Brewer-Carias on the Venezuelan Authoritarian Government and the
Demolition of the Rule of Law, written during the past fourteen
years (1999-2014), in which he has analyzed not only the most
important aspects of Venezuelan constitutional law provisions
according to the 1999 Constitution, but also how the authoritarian
government installed in the country since its enactment, has ruled
it against the rule of the Constitution, subverting the democratic
regime from within by using its own institutions and tools. The
process began with the convening of a Constituent Assembly in 1999
against the provisions of the then in force 1961 Constitution,
seeking to supposedly impose people's sovereignty over the
principle of constitutional supremacy. What resulted was the
intervention and takeover of all branches of government, being the
Constituent Assembly the main tool used for assaulting the State's
powers, imposing in the country an authoritarian, centralistic and
militaristic government, eliminating, any sort of check and balance
framework, subjecting the Judiciary to strict political control,
and consequently, dismantling the rule of law. In addition, the
Constituent Assembly assured that the main provisions of the new
Constitution, particularly on the decentralized form of government,
the principle of separation of powers, the independence of the
judiciary and the representative democratic government, were to be
suspended in their effective enforcement due to an endless
transitional constitutional regime it imposed. It was the same
"formula" of convening Constituent Assemblies departing from the
Constitution then in force, that a few years later was also applied
in Ecuador (2007), and ten years later was tried to be imposed in
Honduras (2009), in a failed presidential attempt that in that case
the Supreme Court declared unconstitutional. The idea, in any case,
continues to be a recurrent one that in many countries has been
proposed. The consequence of that process in Venezuela has been
that since the election of the late President Hugo Chavez Frias in
December 1998, whose only electoral program and proposal was to
convene a Constituent Assembly, the country, formerly envied
because of its democratic tradition and accomplishment during the
second half of the 20th century, suffered a tragic setback
regarding democratic standards, experiencing a continuous,
persistent and deliberated institution demolishing process and
destruction of democracy, never before occurred in the
constitutional history of the country. At his death, and after
fourteen years in power, the main political legacy of Chavez was no
other than a country lacking the most essential elements of
democracy as they are defined in the Inter American Democratic
Charter, namely the assurance of the access to power and its
exercise subject to the rule of law; the performing of periodic,
free and fair elections based on universal and secret vote as an
expression of the sovereignty of the people; the plural regime of
political parties and organizations; the separation and
independence of all branches of government, and the respect for
human rights and fundamental freedoms.
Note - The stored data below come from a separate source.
formula	symmetry	functional	result
TlLaSiSe4	P21	ML-r2SCAN+rVV10 shifted to the HSE06 gap	coefficient of direct absorption for 589 nm light 0.0 per μm
Ag3SbSe4	Pmn2_1	ML-r²SCAN	largest shear piezoelectric strain coefficient 21.2 pC/N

Estimates, from a fitted model

Columns: ML-estimated Debye temperature [K]; ML-estimated Young's modulus [GPa]; ML-estimated formation enthalpy per atom [eV/atom]; ML-estimated volume per atom [Å³]; ML-estimated highest Γ-point phonon frequency [cm⁻¹]
Rb₃VO₄ 220 30.7 -2.33 20.2 860
Pb₈Mn₄Sm 160 59 -0.07 23.8 170
Li₅TlS₄ 280 41.1 -1.13 18.78 440
ErIn₂₀Cr₂ 170 52 -0.08 24.2 180
GdZrNb 210 76 -0.07 24.2 180
Ho2MgNi2 (P4/mbm) 250 79 -0.36 20.2 240
Pt₃TeY (P4/nmm, no. 129) 200 117 -0.89 20.0 210
Si3Ni 540 172 -0.21 14.70 430
BaRu₄Ti₁₂ 330 125 -0.30 17.53 320
Sr₂Ni₃(AsO)₂ (I4/mmm, no. 139) 270 109 -1.34 16.28 450
TaTeCo2 (Fm-3m) 250 142 -0.19 14.94 210
Y₂Cr₃Si₅ 490 205 -0.56 15.69 440
CrP0.92Sb0.08 540 231 -0.55 13.26 420
Cr₂Ge 440 167 -0.12 13.00 290
Fe₀.₅₆Mn₀.₄₄S 290 73 -0.75 18.26 360
VSiTe3 220 46.6 -0.39 26.9 510
SrMg(SiO₃)₂ (C2/c, no. 15) 590 160 -3.33 11.61 1100
NaPd₂ 270 103 -0.19 17.42 250
PO₂ 350 43.7 -2.17 13.53 1300
Ba3Ta2Zn0.46Cd0.54O9 350 174 -3.12 14.13 830
NbMoTi 340 152 -0.12 16.87 290
MgB₂O₄ (P2₁/c, no. 14) 910 242 -2.91 8.51 1300
Cu₀.₉₄Ni₀.₀₆ 350 142 0.00 11.68 270
LaFeGe 250 86 -0.57 21.1 240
# A fitted model's guesses for materials that may not exist (not calculations)

We ran ML-r²SCAN+rVV10 on Pr<sub>2</sub>Ga<sub>4</sub>O<sub>8</sub>BrCl (space group P1) and found that its incompressibility is 92 GPa.

When the (10-10) surface of K2Sc6Te9 (space group P-3m1) is calculated with ML-r²SCAN+rVV10, the surface energy is 0.57 J/m².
amorphous As₃₇Te₂₉Al₂₁Sb₁₃ | ML-r²SCAN with HSE06's shift (remark: a learned potential made the glass; this method failed a lab check) | predicted Tauc band gap 0.9 eV
amorphous Zr35Hf29Nb22Sr14 oxide | ML-r²SCAN with HSE06's shift (remark: a learned potential made the glass; this method failed a lab check) | predicted Tauc band gap 4.6 eV
amorphous Bi79Si17La4 oxide | ML-r²SCAN with HSE06's shift (remark: a learned potential made the glass; this method failed a lab check) | predicted Tauc band gap 3.3 eV
amorphous Al70Te30 oxide | ML-r²SCAN with HSE06's shift (remark: a learned potential made the glass; this method failed a lab check) | predicted Tauc band gap 4.1 eV
amorphous HfO₂-Ta₂O₅-Sc₂O₃ (molar ratio 74.2:20.1:5.7) | ML-r²SCAN with HSE06's shift (remark: a learned potential made the glass; this method failed a lab check) | predicted Tauc band gap 4.9 eV
amorphous TiO₂-SiO₂ (molar ratio 63:37) | ML-r²SCAN with HSE06's shift (remark: a learned potential made the glass; this method failed a lab check) | predicted Tauc band gap 4.3 eV
amorphous S₆₅In₁₈Se₁₁Sb₆ | ML-r²SCAN with HSE06's shift (remark: a learned potential made the glass; this method failed a lab check) | predicted Tauc band gap 1.7 eV
amorphous HfO₂-Nb₂O₅-WO₃ (molar ratio 76.6:19.8:3.6) | ML-r²SCAN with HSE06's shift (remark: a learned potential made the glass; this method failed a lab check) | predicted Tauc band gap 4.3 eV
amorphous Ti64P30Sc6 oxide | ML-r²SCAN with HSE06's shift (remark: a learned potential made the glass; this method failed a lab check) | predicted Tauc band gap 4.2 eV
amorphous Nb₂O₅-TiO₂-Sc₂O₃-ZrO₂ (molar ratio 33.3:49.6:8.5:8.5) | ML-r²SCAN with HSE06's shift (remark: a learned potential made the glass; this method failed a lab check) | predicted Tauc band gap 4.2 eV
amorphous HfO₂-MgO-Y₂O₃ (molar ratio 88.7:8.2:3.1) | ML-r²SCAN with HSE06's shift (remark: a learned potential made the glass; this method failed a lab check) | predicted Tauc band gap 5.5 eV
amorphous SiO₂-B₂O₃-Li₂O (molar ratio 74.2:14.5:11.3) | ML-r²SCAN with HSE06's shift (remark: a learned potential made the glass; this method failed a lab check) | predicted Tauc band gap 7.5 eV
amorphous Nb₂O₅-Ta₂O₅-Al₂O₃ (molar ratio 62:30:8) | ML-r²SCAN with HSE06's shift (remark: a learned potential made the glass; this method failed a lab check) | predicted Tauc band gap 4.3 eV
amorphous Ti61Te22Bi17 oxide | ML-r²SCAN with HSE06's shift (remark: a learned potential made the glass; this method failed a lab check) | predicted Tauc band gap 3.7 eV
amorphous Si65P35 oxynitride with 30% N | ML-r²SCAN with HSE06's shift (remark: a learned potential made the glass; this method failed a lab check) | predicted Tauc band gap 5.7 eV
amorphous Te₅₁Ge₂₈In₂₁ | ML-r²SCAN with HSE06's shift (remark: a learned potential made the glass; this method failed a lab check) | predicted Tauc band gap 0.4 eV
Values estimated by a neural network for real and hypothetical materials (not simulated directly)

ML-r²SCAN+rVV10 run on Ba₅Nb₄O₁₅(0001) with a β-Co(100) overlayer (remark: this method failed a lab check) finished: interfacial work of separation = 0.87 J/m^2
Estimates, from a fitted model

Columns: ML-estimated Debye temperature [K]; ML-estimated indentation hardness [gigapascals]; ML-estimated bulk modulus [GPa]
La3Ge4Pt4, 232, 4.71, 130
RhSr$_{3}$Se$_{3}$F$_{3}$, 263, 3.25, 62
Nd$_{0.5}$La$_{0.5}$, 151, 0.457, 31
AsAu$_{2}$, 166, 1.67, 110
Ba$_{2}$SeO (P4/nmm, tetragonal), 188, 2.21, 47
Li0.88Nb3O0.2N3.8, 545, 19.0, 260
Ga3Si4Pt4, 282, 8.0, 170
ZnCa$_{3}$TeO$_{6}$, 397, 5.9, 90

# A fitted model's guesses for materials that may not exist (not first-principles results)

crystal & space group & method & estimated VBM–CBM gap [eV] \\
\hline
monoclinic LiO5SiTa & P21/c, #14 & ML-r²SCAN+U & 4.53 \\
tetragonal CoPt9Rh2 & P4/mmm, #123 & ML-r2SCAN & 0.00 \\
According to ML-r²SCAN+rVV10, C6H10Br2F2CuN8 (space group P21/c) has a formation enthalpy of -0.24 eV per atom. According to ML-DFT-HSE06, pyrite-type copper diselenide has a predicted VBM–CBM gap of 0.00 eV. According to ML-DFT-r2SCAN, Zr3Pd2Si9 (space group Immm) has an ωp of 3.08 eV. According to ML-DFT-r2SCAN, Y2Co2Bi (space group P4/mbm) has a predicted VBM–CBM gap of 0.00 eV. According to ML-DFT-r2SCAN, a neutral Al vacancy (V_Al) in UAl3 (uranium trialuminide) (space group I4/mmm) (aluminum-rich environment) has an E_form of 1.83 eV. At the ML-r²SCAN+rVV10 level, amorphous Ge0.13Te0.43S0.44 (remark: a learned potential made the glass) shows a mass density ρm of 4.18 g/cc. At the ML-HSEsol level, H4HgS3 (space group P-4m2) shows a predicted VBM–CBM gap of 2.78 eV. According to ML-DFT-r2SCAN, the (100) surface of LaYFe2Ge4 (space group Pm) has a work function φ of 3.37 eV. According to ML-r²SCAN+rVV10, the interface between Pd(111) and TiAl-ended antiperovskite-type Ti3AlN(111) (remark: this method failed a lab check) has a work of interfacial separation per unit area of 5.52 J/m2. At the ML-r²SCAN+rVV10 level, Si2C3H6Cl4 (space group P-1) shows a predicted VBM–CBM gap of 5.59 eV. According to ML-DFT-r2SCAN, the (11-20) surface plane of In3Au2Cs (space group R-3m) has a work function φ of 3.25 eV. At the ML-r²SCAN+rVV10 level, amorphous Ge0.22Sb0.36Se0.42 (remark: a learned potential made the glass) shows a ΔE_form of -0.07 eV per atom.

{"compound": "NiIn₅Zn₅ScY₂", "space_group": "Pmm2, orthorhombic", "method": "ML-DFT (r2SCAN)", "elastic tensor component C11 [GPa]": 127}
{"compound": "Sn₈NiCo₂In₂Mn", "space_group": "C2/m, monoclinic", "method": "ML-DFT (r2SCAN)", "elastic tensor component C11 [GPa]": 128}
{"compound": "AlPt₆Li₃", "space_group": "Cmmm, orthorhombic", "method": "ML-DFT (r2SCAN)", "elastic tensor component C11 [GPa]": 241}
{"compound": "GdIn2O4", "space_group": "C2/c", "method": "ML-r2SCAN+U", "elastic tensor component C11 [GPa]": 190}
{"compound": "Hf₁₂MgLa₄", "space_group": "Im3̄m, cubic", "method": "ML-DFT (r2SCAN)", "elastic tensor component C11 [GPa]": 111}
{"compound": "Ir₆ZrGe", "space_group": "P4/mmm, tetragonal", "method": "ML-DFT (r2SCAN)", "elastic tensor component C11 [GPa]": 460}
{"compound": "BiAlCdO", "space_group": "R3m, rhombohedral", "method": "ML-r2SCAN+rVV10 and r2SCAN", "elastic tensor component C11 [GPa]": 108}
{"compound": "Am₃Ge₇S₁₃", "space_group": "P6̄2c, hexagonal", "method": "ML-DFT (r2SCAN)", "elastic tensor component C11 [GPa]": 72}
{"compound": "MgHfZnIn", "space_group": "Pbcn", "method": "ML-DFT (r2SCAN)", "elastic tensor component C11 [GPa]": 146}
{"compound": "Pt₂YBa", "space_group": "Cm, monoclinic", "method": "ML-DFT (r2SCAN)", "elastic tensor component C11 [GPa]": 93}
{"compound": "Ta3Rh5", "space_group": "Cmmm", "method": "ML-DFT (r2SCAN)", "elastic tensor component C11 [GPa]": 365}
{"compound": "Al₆Ag₄Ca", "space_group": "P6̄m2, hexagonal", "method": "ML-DFT (r2SCAN)", "elastic tensor component C11 [GPa]": 113}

* amorphous Y44Zr28Si28 oxide: ML-r²SCAN (remark: a learned potential made the glass) εs 15.3
* MgCr₂Ga₄S₈O₄ in Cc, #9: ML-r²SCAN G 23.2 GPa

According to ML-r2SCAN, Ti–Si–O–N glass (23.9 at.% Ti, 10.7 at.% Si, 57.5 at.% O and 7.8 at.% N) (remark: a learned potential made the glass) has an ε(0) of 17.
At the ML-r2SCAN level, Na2O3Zn2 (space group P43212, no. 96) (remark: without LO-TO splitting) shows a highest optical phonon frequency at Γ of 615 1/cm.
According to ML-HSE06+SOC, a HgCdSe (31.25% Hg)/Cd0.5625Mg0.4375S0.25Se0.75 heterostructure, pseudomorphic on ZnTe(001) (remark: this method failed a lab check) has a conduction band offset Ec(Cd0.5625Mg0.4375S0.25Se0.75) − Ec(Hg0.3125Cd0.6875Se) of 0.9 eV.
According to ML-DD-RSH-CAM, a Br(i) center in Br8CaNa6 (space group Fm-3m, no. 225) (remark: further charges may be stable) has a charge-state transition level (0/-1) referenced to the VBM of 3.5 eV.
At the ML-r2SCAN+rVV10 with HSE06 band edges level, Hf on As's site in ZnSnSbAs (space group Cc) (in the growth that favours it most) (remark: further charges may be stable) shows a formation energy (EF = Eg/2) of 3.0 eV.
According to ML-r2SCAN+rVV10, BTe glass (atomic ratio B:Te = 8:92) (remark: a learned potential made the glass) has an E_form of 0.1 eV atom⁻¹.
According to ML-r2SCAN, AgGe2La11Te8 (space group Immm, no. 71) has a ΔEf of -1.6 eV atom⁻¹.
According to ML-r2SCAN, AuNb4Os2Pt (space group P42/mcm, no. 132) has a ΔEf of -0.3 eV atom⁻¹.
According to ML-r2SCAN with HSE06 band edges, the NbZn3/SiGe(100) interface (remark: this method failed a lab check) has a Schottky barrier Φn of 0.6 eV.
According to ML-r2SCAN, LaMgPd4 (space group P63/mmc, no. 194) has a plasma frequency of 3.4 eV.
According to ML-HSE06, Ga–Sc–O glass (26.4 at.% Ga, 13.6 at.% Sc and 60 at.% O) (remark: a learned potential made the glass) has an estimated energy gap including band tails of 4.5 eV.
At the ML-r2SCAN level, As and Sb on each other's sites in ordered AlSb0.125As0.875 (space group F-43m, no. 216) (charge: 0) shows a ΔE for site exchange of a nearby atom pair of -0.3 eV.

Formula & Space group & Theory & Result \\
\hline
Sr2MnFe3As4 & P-4m2 & ML-r2SCAN & spin polarisation at Fermi level -1 % \\
At$_3$K$_5$O$_2$Rb$_2$ & I4/mmm & ML-r2SCAN+rVV10 shifted to the HSE06 gap & refractive index at 589 nm (across c) 1.84 \\
Cu$_3$Ir & Imm2 & ML-r2SCAN & interband ε2 (0.75 eV) 53 \\
Sc4Rh2Cu & R-3m & ML-r2SCAN & states at Fermi level 0.62 per eV per atom \\
CdGeLi$_2$Te$_4$ & I$\bar{4}$ & ML-r2SCAN+rVV10 shifted to the HSE06 gap & refractive index at 589 nm (along c) 3.15 \\
BeSnTe$_2$ & R$\bar{3}$m & ML-r2SCAN+rVV10 & minimum lattice thermal conductivity 0.483 W/(m K) \\
ScMn11Nb4Ni6Mo2 & Pmmn & ML-r2SCAN & absorption of a small sphere in water (700 to 1350 nm) 3.60 μm²/μm³ \\
TaBi3Te11Pd7 & P-3m1 & ML-r2SCAN+rVV10 & reflectance (650 nm) 61.2 % \\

# ML estimates

Crystal, Symmetry, Case, Theory, Remark, Result
Ta2Zn3S8, Pbam, H interstitial (H_{i}), ML-DD-RSH-CAM, further charges may be stable, (0/+) thermodynamic transition level above the valence band edge 1.4 eV
4H-SiC–a-Al0.6Si0.4N1.13 interface, -, -, ML-r²SCAN with hybrid band edges, a learned potential made the glass; this method failed a lab check, conduction band discontinuity (barrier for electrons) 0.8 eV
UAl2F, P4/mmm, (001) surface, ML-DFT-r2SCAN, -, DFT-r2SCAN adsorption energy of atomic hydrogen -0.1 eV
In (101)/Ti-terminated PbTiO3 (100) (tetragonal perovskite structure) stack, -, -, ML-r²SCAN+rVV10, this method failed a lab check, separation work 0.7 J m⁻²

All this process is analyzed
in this book, for which purpose the original text of the thirty
Essays it contains, written and many of them published in different
moments and occasions during the past years, has been preserved, so
despite the repetition of some ideas and references, they remain as
a testimony of the ideas expressed at the time when they were
written, and on the course of the different events that led to the
complete destruction of the constitutional rule and of the
democratic principle in the country."